LIST OF TASKS:
1 - Check each statement against the mailing-list post about mon and reply yes or no, quoting word for word the part of the post that decides it:
(a) Stopping iptables changed the behavior of mon.
(b) The RH8 box and the WBEL box sit behind the same firewall.
(c) The services that the alerts report as down really are down.
2 - Using the mailing-list post about mon, give a short answer to each of these:
(a) Which version of mon runs on the RedHat 8 box?
(b) What date and time does the log excerpt show for "mon server started"?
(c) Which alert does the log show being called for wwwservers/ping?

EXCERPT TO READ:
[WBEL-users] Still killing me softly with mon

Ed Morrison emorrison@ncen.org
Tue, 14 Sep 2004 10:34:27 -0700


Well my mon issues seem to never solve.  After a vacation I am once
again tackling my unsolvable mon problems.  I have a RedHat 8 box
running mon-0.99.2 (last stable version).  I need/want to rid myself of
this box and use WBEL for this purpose.  To this end I have WBEL
installed along with mon-0.99.2.  Mon works great for sending me alerts
that the services I'm monitoring are down.  Unfortunately they are not
down.  Below is a tail of my log file.  I thought iptables might be my
problem so I stopped them with no change.  My RH8 box is on the same
network as the WBEL box and behind the same firewall as the WBEL with
the same port openings to it (working just fine).  For that matter I
reassigned the IPs of both boxes and gave the WBEL box the RH8 IP and
this too did nothing to help my cause. 

In addition I decided to setup a WBEL box on the same network I am
running the services I am monitoring to see if I am missing anything
with my firewall or iptables, this WBEL box does the exact same thing as
the WBEL box on my home network.

Below is a tail of /var/log/messages and a copy of my mon.cf file.

Tail excerpt:

Sep 14 10:21:02 whitebox mon[7593]: mon server started
Sep 14 10:21:07 whitebox mon[7593]: failure for wwwservers ping
1095182467 ncen yubamail
Sep 14 10:21:07 whitebox mon[7593]: calling alert mail.alert for
wwwservers/ping (/usr/lib/mon/alert.d/mail.alert,changed to protect the
innocent) ncen yubamail
Sep 14 10:21:07 whitebox mon[7593]: calling alert mail.alert for
wwwservers/ping (/usr/lib/mon/alert.d/mail.alert,changed to protect the
innocent) ncen yubamail


mon.cf:

# Example "mon.cf" configuration for "mon".

DATA FOR REVIEW:

Computed values

formula	symmetry	method	quasiparticle renormalization factor Z at the VBM	quasiparticle weight at the conduction band minimum
KBi2CuS4	Cmc21	GW (G₀W₀@r²SCAN)	0.68	0.78
SrYCuTe2S	Cmcm	GW (G₀W₀@r²SCAN)	0.75	0.78
AgSnF5	C2/c	GW (G₀W₀@r²SCAN)	0.77	0.86
Mg3HfTi2N6	C2/m	GW (G₀W₀@r²SCAN)	0.76	0.76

RESPONSE LIST:
1 -
(a) No: "I stopped them with no change"
(b) Yes: "behind the same firewall as the WBEL"
(c) No: "Unfortunately they are not down"

2 -
(a) 0.99.2
(b) Sep 14 10:21:02
(c) mail.alert